Why is it that it can be hardest on the mom to see her kids growing up? Does this happen to everyone? Or I wonder sometimes if it is just me...
So...it's been a bit of a transition for me to take some baby steps in learning to "let go" of my kids. I'm guessing most of you might read this and think I am completely crazy...because the things I am talking about are really NOT that "big of a deal"...but sometimes the "little things" can really be the "big things"...it's just that you don't totally notice them until they have passed by. Like, when did your kids stop calling you "Mommy" and start calling you "Mom"? Mine still do use both terms...but when exactly did that all start?
From the moment Madelynne was born, almost 8 years ago, I knew deep within my heart that this motherhood "thing" was what God had called me to do...and I felt such a weighty responsibility!!!
This summer, we've been visiting a lot of parks (in fact, I briefly lost my camera at one of them!). The kids have gotten to be almost completely independent in their play (some of you are probably saying...OF COURSE they are...the are 7, 6, and 4!)...but, so much of my "mom-role" has been to be their helper! I am also the person who has actually had the fleeting thought that the kids might be safer on the playground with a helmet! There are lots of sharp corners...and they are often aiming head-first into something anyway...
*SIGH*
Seriously though, my point being...it is a bit strange to sit back, relax, and just WATCH the kids play.
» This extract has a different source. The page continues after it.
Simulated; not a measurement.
{"formula": "Ba2CuCl6", "space_group": "P2_1/c", "property": "relaxed structure and formation energy", "method": {"name": "r²SCAN+U+rVV10 (U = 3 eV on Cu)", "program": "dft", "known_error": "On oxides, oxysalts and halides of mono- and divalent Cu in our tests, each left out of the fit of its elements' energies, it missed measured formation enthalpies by 0.02 eV per atom on average. Its competing phases and elements may have used any of our builds. Put on one zero, their energies agreed within 0.13 meV per atom in nine of ten, but about one magnetic run in fifty ended in another state."}, "notes": ["A learned potential took the relaxation's first steps, and DFT finished it. No distortion of lower symmetry was looked for, except any that an order of spins or orbitals brings, so the crystal may be unstable against one.", "The hull is built from a list of measured and predicted phases of these elements, in the same method. Most of those were relaxed by a learned potential and then loosely by DFT, which in a few left the potential's cell as it was.", "The energies of the metals with a U, and of O₂, F₂ and Cl₂, each have a shift that is fitted to measured formation enthalpies.", "A label such as Cl1 counts that element's sites, in the structure's order.", "The formation energy is relative to bcc Ba, Cu's fitted energy and Cl₂'s fitted energy.", "Our list of phases has no other structure of this formula, so none was compared.", "In our tests on five chlorides and bromides, the gap in r²SCAN with a U was up to 1.5 eV too narrow.", "r²SCAN+U+rVV10 can choose the wrong magnetic order, or give one to a crystal that really has none."], "caution": "Some of these results are doubtful; see the notes after them.", "structure": {"cell": {"a": 6.364, "b": 8.148, "c": 11.246, "beta": 123.09}, "sites": [["Ba", "4e", 0.2911, 0.1112, 0.7365], ["Cu", "2a", 0, 0, 0], ["Cl", "4e", 0.1597, 0.0128, 0.2383], ["Cl", "4e", 0.2227, 0.6881, 0.0484], ["Cl", "4e", 0.3469, 0.1483, 0.0371]], "relaxed_in": "r²SCAN+U+rVV10 (U = 3 eV on Cu)", "before_relaxation": {"source": "a calculated one from the Alexandria database", "space_group": "P2_1/c", "cell": {"a": 6.501, "b": 8.499, "c": 11.41, "beta": 123.42}, "sites": [["Ba", "4e", 0.2891, 0.1186, 0.7345], ["Cu", "2a", 0, 0, 0], ["Cl", "4e", 0.1468, 0.0176, 0.234], ["Cl", "4e", 0.2254, 0.6791, 0.0557], ["Cl", "4e", 0.3451, 0.1379, 0.0402]]}}, "values": {"formation_energy_eV_per_atom": -2.211, "energy_above_hull_meV_per_atom": 10, "band_gap_eV": 1.53, "gap_is_direct": false, "least_direct_gap_eV": 1.6, "density_g_per_cm3": 3.74, "volume_Å3_per_atom": 27.14, "magnetic_order": "ferromagnetic", "kind_of_order_is_decided_in_this_method": false, "net_moment_μB_per_formula_unit": 1.0, "dimensions_of_bonding": 3, "is_polar": false, "nearest_neighbours_Å": {"Cu–Cl": 2.29, "Ba–Cl": 3.1}, "neighbours": {"Ba": "9 Cl at 3.10 to 3.50 Å", "Cu": "6 Cl (2 at 2.29, 2 at 2.35 and 2 at 2.81 Å) [CuCl₆ octahedron, uneven bonds, angles 84 to 96°]", "Cl1": "1 Cu at 2.29 Å and 3 Ba (1 at 3.18, 1 at 3.20 and 1 at 3.50 Å)", "Cl2": "1 Cu at 2.81 Å and 3 Ba (1 at 3.10 and 2 at 3.15 Å)", "Cl3": "1 Cu at 2.35 Å and 3 Ba (2 at 3.14 and 1 at 3.22 Å)"}, "shortest_distances_of_other_pairs_Å": {"Ba–Cu": 3.89}, "lowest_mixture_of_other_formulas": [{"formula": "BaCl2", "space_group": "Pnma", "share_of_atoms": 0.667, "formation_energy_eV_per_atom": -2.955, "structure_is_from": "the Materials Project"}, {"formula": "CuCl2", "space_group": "C2/m", "share_of_atoms": 0.333, "formation_energy_eV_per_atom": -0.754, "structure_is_from": "the Materials Project"}], "energy_above_that_mixture_meV_per_atom": 10}, "notes_on_the_results": {"notes": ["The lowest orders that were compared lie within 1 meV per magnetic atom of each other, so in this method the crystal would order only below about 10 K, if at all, unless other pairs of spins couple more strongly.", "Through its 9 Cl, Ba shares faces with 2 Ba and 2 Cu, edges with 2 Ba and 1 Cu, and corners with 8 Ba and 1 Cu. Through its 6 Cl, Cu shares faces with 4 Ba, edges with 2 Ba, and corners with 2 Ba.", "The relaxed crystal is itself among the listed phases, one from Alexandria.", "The magnetic order is undecided, since the lowest states are too close to rank with confidence.", "Occupations of the d shells' natural orbitals, out of 1 for each spin, with U = 3 eV on Cu: Cu, majority 1.00 × 3, 0.99 × 2 and minority 1.00 × 3, 0.99, 0.45.", "The electrons with a U may settle in several states, and this is the lowest that a search found in this cell.", "The band gap runs from the top of the valence bands at Γ in the majority spin to the bottom of the conduction bands at Γ in the other. The least direct gap within one spin lies at Γ."]}, "run_times": {"relaxation_and_ground_state": ["The learned potential PET-MAD, first guess at the structure, which DFT may not use (18 atoms): 16 s on 4 vCPUs (AMD EPYC).", "r²SCAN+U+rVV10 single point, 9 runs (spin-polarised): from 8 s (36 atoms, 9 k-points, light settings) to 27 s (18 atoms, 72 k-points) on 16 vCPUs, summing to 2.0 min.", "r²SCAN+U+rVV10 single point, 7 runs (18 atoms, light settings): from 14 s (12 k-points) to 37 s (16 k-points, spin-polarised) on 4 vCPUs (Intel Xeon), summing to 3.1 min.", "r²SCAN+U+rVV10 search for the lowest filling of the orbitals, 2 runs (18 atoms, 6 k-points, spin-polarised, light settings): 94 s to 1.9 min each on 4 vCPUs (Intel Xeon).", "r²SCAN+U+rVV10 relaxation (18 atoms, 24 k-points, spin-polarised, 5 steps): 18 s on 16 vCPUs (Intel Xeon).", "r²SCAN+U+rVV10 single point with band energies, 2 runs (18 atoms, 72 k-points, spin-polarised): 32 s (bands at 5 k-points) and 2.6 min (bands at 73 k-points) on 16 vCPUs (Intel Xeon).", "Together these used 1.9 vCPU-hours."]}}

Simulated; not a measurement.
{"formula": "Gd2VO4(PO4)", "space_group": "I-4m2", "property": "orbital make-up of the electronic states", "method": {"name": "r²SCAN, with Löwdin's projections of the states", "program": "our DFT code", "known_error": "In our tests on 61 crystals, our DFT code and VASP agreed within 0.05 eV on a centre and 1 point on a share nine times in ten, but another choice of orbitals often changes a share by 10 to 60% of itself, and typically moves a centre by 0.1 eV, or by 0.3 for an early metal's d and 0.7 for a metal's p."}, "notes": ["Our DFT code projects the states on free atoms' orbitals, made orthogonal by Löwdin's method, and our own script averages over energy, so counts and shares are approximate.", "A shell's centre is the mean energy of the middle 80% of its filled states, over all its element's atoms, and its marks are the means around their 10% and 90% points. Its count includes its share of the bonds, so a formally empty shell has one too.", "What a shell has below the lowest energy that is counted, as in the 2s bands of N, O and F, is left out, so its count can be short.", "r²SCAN puts Gd's filled 4f states about 3 eV too high, and its empty ones too low.", "Energies are from the valence-band top, and states are counted down to −12 eV. A shell may have gaps between its marks, so its centre is a mean and needn't be a level. Weight in a distant band can pull a mark far out, and the centre too.", "The shares of the highest filled and the lowest empty state are means over any states that are degenerate with them. Those within 0.3 eV can differ, since a flatter band nearby can outweigh that state.", "The rest of the states lies in shells that aren't named, such as most elements' outer s, or in no orbital, as between the atoms. Most metals' empty p shells aren't projected on, so their neighbours' counts and shares take in part of that weight.", "The d shell of Gd is wide enough to take in part of the neighbours' states, so its weight in the filled states can be too high.", "These states are calculated without spin–orbit coupling, which would split Gd 4f.", "The remaining notes are on the crystal's structure and ground state.", "In a wide-gap oxide of Ti, V, Nb, Ta, Mo or W, the gap in r²SCAN is typically 0 to 15% below the measured edge of absorption, by our tests.", "r²SCAN can choose the wrong magnetic order, or give one to a crystal that really has none."], "caution": "The crystal's structure or ground state is in some doubt; see the notes after the results.", "structure": {"cell": {"a": 7.114, "c": 6.219}, "sites": [["Gd", "2a", 0, 0, 0], ["Gd", "2c", 0, 0.5, 0.25], ["V", "2b", 0, 0, 0.5], ["P", "2d", 0, 0.5, 0.75], ["O", "8i", 0.183, 0, 0.6762], ["O", "8i", 0.329, 0, 0.096]], "relaxed_in": "r²SCAN", "starting_structure": "a calculated one, made by putting other elements into a structure from the Materials Project or the Crystallography Open Database and relaxing it with the learned potential PET-OMat"}, "values": {"filled_shells": {"Gd 5d": {"electrons_per_atom": 1.1, "centre_eV": -2.94, "lower_mark_eV": -5.2, "upper_mark_eV": -1.1}, "Gd 4f": {"electrons_per_atom": 7.1, "centre_eV": -2.11, "lower_mark_eV": -2.6, "upper_mark_eV": -1.4}, "V 3d": {"electrons_per_atom": 2.9, "centre_eV": -3.37, "lower_mark_eV": -4.1, "upper_mark_eV": -2.1}, "P 3p": {"electrons_per_atom": 1.0, "centre_eV": -4.77, "lower_mark_eV": -5.2, "upper_mark_eV": -2.7}, "O 2p": {"electrons_per_atom": 4.9, "centre_eV": -2.28, "lower_mark_eV": -4.7, "upper_mark_eV": -0.5}}, "shares_within_0.3_eV_of_the_valence_band_top_percent": {"O 2p": 96, "Gd 4f": 2, "Gd 5d": 1, "the rest": 1}, "shares_within_0.3_eV_of_the_conduction_band_bottom_percent": {"V 3d": 66, "O 2p": 20, "Gd 5d": 10, "Gd 4f": 2, "the rest": 1}, "shares_of_the_highest_filled_state_percent": {"O 2p": 99, "Gd 4f": 1, "the rest": 1}, "shares_of_the_lowest_empty_state_percent": {"V 3d": 67, "Gd 5d": 17, "O 2p": 16, "the rest": 1}}, "ground_state": {"method": "r²SCAN", "program": "our DFT code", "energy_above_hull_meV_per_atom": 6, "magnetic_order": "ferrimagnetic", "kind_of_order_is_decided_in_this_method": false}, "notes_on_the_results": {"notes": ["The remaining notes are on the crystal's structure and ground state.", "The magnetic order is undecided, since the lowest states are too close to rank with confidence. Its opposed Gd moments are equal, as in an antiferromagnet, and it counts as ferrimagnetic only because no symmetry relates their sites."]}, "run_times": {"this_property": ["Our DFT code, r²SCAN single point with density of states (12 atoms, 6×6×6 k-mesh, 12×12×12 k-mesh for the density of states, spin-polarised): 98 s on 16 vCPUs (Intel Xeon)."]}}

Don't get me wrong...it's NICE...but it is just different!
The girls have been attending Elementary SPA (Summer for Performing Arts) at one of the local high schools (where my husband teaches during the school year). They absolutely LOVE it...and have enjoyed this experience with their good friends, Kylie & Mackenzie. My husband has teased me a bit, as this really is the FIRST thing I have sent the girls to on their own...it is every day, for an hour-and-a-half, and I have dropped them off every day for the past two weeks! They have attended LOTS of other activities: dance, gymnastics, swimming lessons, Vacation Bible School, MOPS, etc - but I have always been there...either watching or teaching! So, it has been another small "growing pain" for me to drop them off into the care of other adults (whom I don't know!) - but, like I said, they have thoroughly enjoyed it and have a performance on Friday that they cannot WAIT for me to see!!! And I can't wait to see it, either. I'm so thankful for what a positive experience this has been for them.
Finally, this weekend, the girls got their ears pierced. Jason's mom was in town and had given Chloe some birthday money...which I used to get her a few things she needed (like a bike helmet, a shirt, and a new dress) and a few things she didn't really need (a pair of "swim Barbies" - she LOVES Barbies!) and then I set some of the money aside to use for her to get her ears pierced. And, how could we let one sister get her ears pierced and not the other? So, we brought both of the girls to the mall this weekend. They were SO excited...yet nervous, too. I'm sure you can tell from the pictures...I thought Madelynne looked just ill - poor little thing - but she was a trooper! Chloe was OK until the actual piercing...then she had some tears. But they only lasted a few minutes. Now they are just tickled pink to have their own earrings...and they are SO excited to show off their "bling" as flower girls in my brother's upcoming wedding!
And...just to remind me that my kids aren't ALL that "grown up"...my eldest decided to pitch a 30-minute FIT tonight (she was fighting with her dad about conditioner, of all things). I guess fits can happen at any age...but it still reminded me that even though I see my kids growing up quickly...they are still little!